Calls for his release escalated after the climate summit opened in Sharm el-Sheikh in Egypt on Sunday.
The 40 year old has consumed just 100 calories for more than 200 days to push Egypt to allow him UK consular access.
Abdel Fattah, a key activist in the 2011 uprising, is currently serving a five-year sentence for spreading false news.
His sister, Sanaa Seif, has warned that her brother's hunger and water strike may mean he could die before the end of the summit. She urged the British government to be "responsible for getting us proof of life".

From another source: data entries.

Relaxed structures: Y3Au2Zn3

Films of Y3Au2Zn3 were cut with (010) or (110) faces. Each has the bulk's composition, and bare surfaces. Indices refer to the conventional cell of the ordered crystal (Cmcm). The in-plane lattice was held at the bulk's, and all atoms relaxed.

Y3Au2Zn3 (Cmcm), relaxed in PBEsol:
{"group": "Cmcm", "cell": {"a": 4.419, "b": 10.349, "c": 14.443}, "sites": [["Au", "8f", 0, 0.2991, 0.1038], ["Y", "4c", 0, 0.1339, 0.75], ["Y", "8f", 0, 0.4067, 0.6042], ["Zn", "4c", 0, 0.1499, 0.25], ["Zn", "8f", 0, 0.1082, 0.5389]]}

The (010) surface of Y3Au2Zn3 (Cmcm), 10.3 Å film, relaxed in r2SCAN:
32
Lattice="14.6883 0 0 0 4.4534 0 0 0 21.4189" pbc="T T F"
Y 8.712 2.227 6.635
Y 13.32 2.227 6.635
Zn 0.628 0 6.754
Zn 6.716 0 6.754
Y 3.672 0 6.938
Zn 11.016 0 7.027
Au 1.64 2.227 7.497
Au 5.704 2.227 7.497
Au 8.858 0 8.554
Au 13.174 0 8.554
Zn 3.672 2.227 9.223
Y 11.016 2.227 9.2
Zn 7.901 2.227 9.578
Zn 14.131 2.227 9.578
Y 1.594 0 9.832
Y 5.75 0 9.832
Y 8.938 0 11.587
Y 13.095 0 11.587
Zn 0.557 2.227 11.841
Zn 6.787 2.227 11.841
Y 3.672 2.227 12.219
Zn 11.016 2.227 12.196
Au 1.514 0 12.865
Au 5.83 0 12.865
Au 8.984 2.227 13.922
Au 13.048 2.227 13.922
Zn 3.672 0 14.392
Y 11.016 0 14.481
Zn 7.972 0 14.665
Zn 14.06 0 14.665
Y 1.368 2.227 14.784
Y 5.976 2.227 14.784

The (010) surface of Y3Au2Zn3 (Cmcm), 10.3 Å film, relaxed in PBEsol:
32
Lattice="14.4433 0 0 0 4.4194 0 0 0 21.4189" pbc="T T F"
Y 8.594 2.21 6.642
Y 13.071 2.21 6.642
Zn 0.601 0 6.751
Zn 6.621 0 6.751
Y 3.611 0 6.999
Zn 10.832 0 7.014
Au 1.59 2.21 7.541
Au 5.632 2.21 7.541
Au 8.708 0 8.563
Au 12.957 0 8.563
Zn 3.611 2.21 9.245
Y 10.832 2.21 9.213
Zn 7.751 2.21 9.57
Zn 13.914 2.21 9.57
Y 1.562 0 9.851
Y 5.66 0 9.851
Y 8.784 0 11.568
Y 12.881 0 11.568
Zn 0.529 2.21 11.849
Zn 6.692 2.21 11.849
Y 3.611 2.21 12.206
Zn 10.832 2.21 12.174
Au 1.487 0 12.856
Au 5.735 0 12.856
Au 8.812 2.21 13.878
Au 12.853 2.21 13.878
Zn 3.611 0 14.405
Y 10.832 0 14.42
Zn 7.822 0 14.668
Zn 13.843 0 14.668
Y 1.373 2.21 14.777
Y 5.849 2.21 14.777

The (110) surface of Y3Au2Zn3 (Cmcm), 8.1 Å film, relaxed in r2SCAN:
32
Lattice="14.6883 0 0 0 5.6644 0 0 0 20.3698" pbc="T T F"
Y 8.878 0.008 6.791
Y 13.155 0.008 6.791
Au 1.375 4.547 7.129
Au 5.97 4.547 7.129
Zn 8.011 2.836 7.417
Zn 14.021 2.836 7.417
Zn 3.672 3.471 7.602
Y 11.016 2.988 7.862
Zn 0.687 1.012 8.416
Zn 6.657 1.012 8.416
Y 3.672 0.699 8.74
Zn 11.016 0.243 8.809
Au 8.904 4.366 9.477
Au 13.128 4.366 9.477
Y 1.432 3.69 9.824
Y 5.913 3.69 9.824
Y 8.776 1.551 10.546
Y 13.257 1.551 10.546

Read more in on the BBC here.
This week Madhvi wrote
This week Madhvi wrote about some things she saw and experienced concerning the stories we tell, and how we tell them. Read her blog post here.
This week Rina visited
This week Rina visited the Naturkunde Museum (Natural History Museum) in Berlin. Did you know on the first Sunday of every month all public museums are free? This museum is a great one to check out if you like dinosaur bones. We did an entire episode on dinosaurs here, if that’s your thing.
This week’s inspiration
This week’s inspiration is Moshtari Hilal. She is a visual artist, researcher and curator working from Hamburg and Berlin.
She is the co-founder of the online collective AVAH (Afghan Visual Arts and History) and Berlin-based research project CCC (Curating Through Conflict with Care)
With a special focus on analogue drawing, Moshtari considers her overall practice to be interdisciplinary and process-oriented. Moshtari describes her artistic practice as reconciliation with shame and negated beauty, seeking to understand and critically subvert power and colonial continuities in the visual arts.
Her current artistic practice is shaped by the (self)portrait and family archive, both approached in an eclectic manner in her search for a visual language. Her portraits deal with recurring motifs, such as the black-haired body, distinctive nose, prominent hands, the figure of the mother, distorted floral ornaments and textile patterns.
She studied Middle Eastern Studies and Political Science in Hamburg, Berlin and London, she has a focus on Gender-, Decolonial- and Cultural Studies.